Flames is the first novel by Australian advertising copywriter and author, Robbie Arnott. About a third of the McAllister women die twice. Levi McAllister’s mother, Edith came back for four days after she was cremated, hung around adorned in ferns and moss, then burst into flames on his father, Jack’s front lawn. Levi’s gotten over that, but his sister Charlotte is still suffering a deep grief. Levi’s somewhat twisted logic leads him to a bizarre solution: he will build her a coffin.

When Charlotte stumbles upon his plans, she flees: “All she has left of her mother are photos and memories and a family tradition of flames, and she won’t let him take them from her. Charlotte will burn, tomorrow or in half a century, but she will burn. And she might return. Though that isn’t the point.” Charlotte heads south.

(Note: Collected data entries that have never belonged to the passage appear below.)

DFT results

Formula & Space group & System & Theory & Result & experiment \\
\hline
hexagonal Ti5Si3 & - & antimony-on-silicon substitution (SbSi), 1 of 18 replaced & HISS & mean density of states in a window of roughly ±0.4 eV centred on EF 0.389 states/eV per atom & - \\
Si & P21/m, #11 & substitutional phosphorus (PSi) (site 6 of 9), 1 of 36 replaced & DFT-HSE06 & calculated largest spacing between adjacent energy levels near the Fermi level 0.954 eV; calculated HOMO-LUMO gap 0.000 eV & undoped Si (diamond-type): band gap = 1.1 eV (indirect) \\
AgCu6 & I4/mmm, #139 & indium-on-silver substitution (InAg), 1 of 5 replaced & DFT-r2SCAN & unit-cell parameter a 2.654 Å; cell parameter along the c axis 24.70 Å; average distance from the dopant site to its 12 nearest neighbors 2.740 Å; ΔV/V (per-atom volumes) 0.857 % & - \\
Sc3As2 & Pnma, #62 & neutral arsenic vacancy defect (VAs) (7-fold site), arsenic-rich, 40 atoms/cell & r2SCAN+D3(BJ) & E_f 4.71 eV & - \\
Pb2SnSe2Te & P-3m1 & Cl substituting for Te, 1 in 4 & r2SCAN+rVV10 & ΔE_sub -0.62 eV & - \\
RuPtNi2 & I-4m2, #119 & - & DFT-PBEsol & θD from elastic constants 427.8 K & - \\
Hf2CoSb & P21/m, #11 & - & DFT-PBEsol & calculated bandgap 0.00 eV & - \\
Mg2Au3Ag3 & Immm & - & DFT-r2SCAN & unit-cell parameter a 4.782 Å; unit-cell parameter b 4.787 Å; cell parameter along the c axis 12.24 Å; volumetric mass density 11.42 g/cm^3; average nearest-neighbor distance 2.797 Å; min. internuclear distance 2.767 Å & - \\
Rb5CoTeO2 & P4/mmm, #123 & calcium-on-rubidium substitution (CaRb) (10-fold site), 1 of 20 replaced & DFT-HSE06 & ΔE_sub 0.04 eV & - \\
Ca2YAg & P4mm, #99 & (110) surface, 12.9 Å slab & DFT-PBEsol & surface energy 0.69 J/m² & - \\
PdNi2 & P-3m1, #164 & - & DFT-HSE06 & net spin moment 0.72 μB/atom & - \\
Cs2TeCl4Br2 & I4/mmm & (100) surface, 3.8 Å film & PET-OMat-S (machine-learned potential) & surface energy 0.07 J/m² & - \\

From there, the story progresses through different narrators and from different perspectives with each successive chapter. Each is titled with a significant word and, while the connections between them are sometimes tenuous, sometimes clear and strong, all falls into place by the final chapter. Most of the chapters are in narrative form, but other formats also feature: a series of letters; entries from a diary; and a chapter from a yet-to-be-published book.

Arnott uses an assortment of characters to tell the tale: a paranoid woodwork enthusiast; a nosy small-town matron with literary aspirations; a private investigator with a thirst for gin; a deity in the form of a water rat; a wombat-farmer slowly descending into madness; a National Park Ranger; a tuna fisherman in close partnership with a seal; a fire entity in human form. For such a short read, the characters have a surprising depth, even those whose names we never learn.

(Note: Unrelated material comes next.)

Computed values

At the GGA-PBEsol level, a neutral vacancy on the Zn sublattice (site 2 of 2) in NbPt₁₂Zn₃ (P4/mmm) (vs. pure elements, 32 atoms/cell) shows a formation energy of 2.33 eV.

Arnott’s plot is original, and he keeps the reader intrigued with twists and turns and a dramatic climax. He takes the reader through emotional highs and lows as his characters feel joy and sorrow, grief, love and lust, fear, wonder, and loneliness. There’s plenty of humour, some of it subtle, some truly laugh-out-loud (Mavis and Thurston are major contributors to this, with imaginative names and salutations), and a genuinely satisfying conclusion.

It will be immediately apparent to anyone even vaguely familiar with Tasmania that Arnott is on intimate terms with his island, and his exquisite descriptive prose definitely does this gem of a place justice. Richard Flanagan says of this novel: “A strange and joyous marvel” and it’s easy to see why: there’s certainly a bit of Flanagan-like magic, but without his usual darkness, in this outstanding debut novel. More please, Mr Arnott!!